Using the passage on reconstructing deformable 3D objects, answer the following:
(a) In what color are the parts that haven't been observed shown?
(b) Which figure shows some completion results?
(c) What was the entire sequence partitioned into to tackle the drifting problem?

Given passage:
--*--

As shown in these figures, the recovered color maps of those models are quite clear and edges are sharp. We can see the textures on the surface clearly. This is achieved by our registration method that has incorporated both geometric and appearance constraints. The parts that haven’t been observed (e.g., under the chin or inner side of the arm) are colored as black. This could be filled up by color of neighboring vertices, while we haven’t put our effort in this.

5.3. Applications

Given the complete 3D model that we have recovered from our proposed framework, we are able to drive or deform the model for some model completion applications. That is, given a depth frame as input that has quite limited coverage of the model, we can perform the completion by deforming the 3D model that we have got to get it aligned with the current input. We have employed the registration technique that we have proposed in Section 4.1.2 to accomplish this task. Some completion results are shown in Figure 13.

6. Conclusions

In this paper, we have proposed a framework to reconstruct the 3D shape and appearance of the deformable objects under the dynamic scenario. To tackle the drifting problem during the sequential fusion, we have partitioned the entire sequence into several segments, from which we have reconstructed partial scans. A global non-rigid registration approach is applied to align all those pieces together into a consistent canonical space. We achieve this with our loop closure constraints to help eliminate the accumulation error. Afterwards, the recovered model gets updated with our novel model update method to arrive at our final model with accurate geometry and high fidelity of color maps. During the non-rigid alignment and loop closure procedure, we have exploited both geometric and appearance information to resolve the ambiguity of matching. The framework has been validated on both synthetic and real datasets. We are able to recover 3D models with accuracy in millimeters as demonstrated from our quantitative evaluation. Experiments on real datasets demonstrate the capability of our framework to reconstruct complete and watertight deformable objects with high fidelity color maps.

--*--

Source data:
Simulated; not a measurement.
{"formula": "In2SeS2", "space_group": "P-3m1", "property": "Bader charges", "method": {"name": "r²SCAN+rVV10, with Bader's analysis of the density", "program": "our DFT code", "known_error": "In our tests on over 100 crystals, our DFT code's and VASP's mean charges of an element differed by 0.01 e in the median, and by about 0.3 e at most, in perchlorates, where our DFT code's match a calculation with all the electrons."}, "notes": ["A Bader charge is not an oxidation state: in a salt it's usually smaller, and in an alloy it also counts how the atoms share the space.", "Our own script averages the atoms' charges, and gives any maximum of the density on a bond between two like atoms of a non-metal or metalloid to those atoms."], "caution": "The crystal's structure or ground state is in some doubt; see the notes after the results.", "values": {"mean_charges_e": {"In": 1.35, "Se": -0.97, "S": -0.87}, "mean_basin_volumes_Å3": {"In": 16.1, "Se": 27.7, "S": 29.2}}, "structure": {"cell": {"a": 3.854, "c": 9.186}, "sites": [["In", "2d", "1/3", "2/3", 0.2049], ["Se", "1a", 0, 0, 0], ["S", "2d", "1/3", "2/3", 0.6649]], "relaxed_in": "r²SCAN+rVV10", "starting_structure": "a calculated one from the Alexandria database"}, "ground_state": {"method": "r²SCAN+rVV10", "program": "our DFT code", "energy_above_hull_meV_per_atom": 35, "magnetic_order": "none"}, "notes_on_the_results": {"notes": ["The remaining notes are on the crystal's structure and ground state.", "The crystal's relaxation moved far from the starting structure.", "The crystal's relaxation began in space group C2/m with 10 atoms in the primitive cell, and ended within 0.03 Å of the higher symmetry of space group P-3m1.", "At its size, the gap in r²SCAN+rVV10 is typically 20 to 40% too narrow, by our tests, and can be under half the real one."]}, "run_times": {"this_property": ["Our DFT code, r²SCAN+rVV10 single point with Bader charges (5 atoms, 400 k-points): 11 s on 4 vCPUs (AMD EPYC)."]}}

--*--

Response to this exercise:
(a) Black.
(b) Figure 13.
(c) Several segments.